Masters of the Brake Universe
A brake system’s master cylinder usually doesn’t need replacement, except as an entire brake system is being rebuilt. You don’t want a 1S-year-old master cylinder trying to operate new wheel cylinders or calipers. If you replace wheel cylinders (done in pairs), consider replacing the master cylinder at the same time. On most cars, the master brake cylinder is located on the firewall on the left (driver’s) side of the engine compartment. Your car care toolbox has all the tools you need for this job.
To replace a master cylinder, follow these steps:
- Remove fluid from the master cylinder using a siphon. Cover painted parts near the master cylinder with rags because brake fluid can damage paint.
- Disconnect the brake lines from the master cylinder and plug the end of the lines to prevent leakage and contamination.
- Disconnect the electrical wires from the master cylinder, marking them for later identification if it’s not clear where they should go.
- Remove the bolts holding the master cylinder in place and remove the unit from the car.
- Replace the master cylinder with a new unit, reconnecting lines and wires. Refill the master cylinder with approved brake fluid.
- Bleed the brake system following the manufacturer’s instructions. Typically, this means having one person press on the brake pedal while another opens the bleed fitting on each wheel cylinder or caliper, in turn. Close the bleed fitting once brake fluid flows instead of air. Repeat the process at each wheel to remove air from the brake lines because air in the hydraulic system can reduce braking efficiency, and that can mean the difference between stopping in time and calling your insurance agent with another claim.
Boosters for Brakes
Power brake boosters make braking easier because they boost the driver’s foot pressure on the master brake cylinder. Some power brake boosters offer adjustments that can be made as needed. Such adjustments can be made at the top end of the brake pedal before the brake pushrod goes through the firewall to the booster. Visually check your car’s system for adjustments before replacing the booster. The car’s service manual can tell you more-if there’s more to tell. Before replacing the power brake booster, test it to find the cause of the problem. Boosters that use a vacuum might simply have a hole or break in the vacuum line to the booster. Use a vacuum gauge to test the line following the manufacturer’s instructions. In addition, many power brake booster systems have an adjustable pushrod between the booster and the master cylinder. If your car has one of these, check the manual for information on this adjustment. You can save yourself some valuable time and money.
To replace a power brake booster, follow these steps:
- Locate the power brake booster on your car. It typically is installed on the engine firewall between the brake pedal lever and the master cylinder.
- If necessary, remove the master cylinder from the power booster. Depending on the system, you might not need to disconnect brake lines or drain the master cylinder; just remove the bolts mounting the cylinder to the booster.

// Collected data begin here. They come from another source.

Compound; Symmetry; Case; Theory; Remark; Result
(11-20)-oriented rhombohedral ordered Mg0.5Zn0.5Se surface; R3m; t_film = 4.0 Å; HSE06@PBE; -; computed band gap 3.7 eV
(100)-oriented tetragonal Ni2LuB2C surface; I4/mmm; t_film = 5.1 Å; PBEsol; -; work function 4.3 eV
HfSnSe4; C2/m; sheet, 1 layer; PBE+D3(BJ); -; "mean distance to the nearest neighbour 2.692 Å; height between the outermost atoms 3.203 Å; lattice constant a 3.735 Å; lattice constant b 6.665 Å"
monoclinic NiPS3; C2/m; sheet, 1L; r2SCAN; not the ground state; magnetic moment 0.4 μB per atom
monoclinic ordered In0.25Ga0.25Al0.5N; Cm; neutral gallium-site vacancy (site 2 of 2), calculated in a cell of 32 atoms; r2SCAN; -; "mean outward shift of the defect site's first shell of neighbours 0.208 Å; largest shift of a host atom 0.228 Å"
(010)-oriented ferroelectric NaNO2 surface; -; t_film = 10.8 Å; PET-MAD-S 1.6 (machine-learned potential); -; surface energy 0.4 J/m²
1T-HfS2; P-3m1; sheet, 2-layer; PBE+rVV10L; -; electron affinity 5.2 eV
(110)-oriented eta-Sn4Au surface; Ccce; t_film = 8.5 Å; vdW-DF; doubtful; density of states within about 0.2 eV of the Fermi level 0.498 states/eV per atom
DFT results

r2SCAN with spin–orbit coupling run on BaSrCaWO6 (P-1), conduction electrons finished: S (300 K, doping 1e+18 cm⁻³) = -590 uV/K, S (300 K, doping 1e+19 cm⁻³) = -393 uV/K, S (300 K, doping 1e+20 cm⁻³) = -210 uV/K, S (300 K, doping 1e+21 cm⁻³) = -80 uV/K
r2SCAN+rVV10 run on Na(CH4ON2)Cl·H2O (C2) finished: E_above_hull = 20 meV atom⁻¹, energy of cohesion = 3.96 eV atom⁻¹, density ρ = 1.63 g/cm³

- Remove vacuum and hydraulic lines from the power brake booster unit, marking them for easier re-installation unless you like jigsaw puzzles.
- Disconnect the power brake booster unit from the brake pedal arm. This typically means removing a nut or a cotter pin.
- Remove the power brake booster unit from the firewall. On most cars, mounting bolts fasten the unit to the firewall.
- Replace the power brake booster unit with an exact replacement, following the instructions that come with the part or in the service manual. Some units require adjustments before installation; others are adjusted in place.
- Be careful when you test your brakes. If your brakes were tired, you might find yourself kissing the windshield the first time or two you apply the refreshed brakes.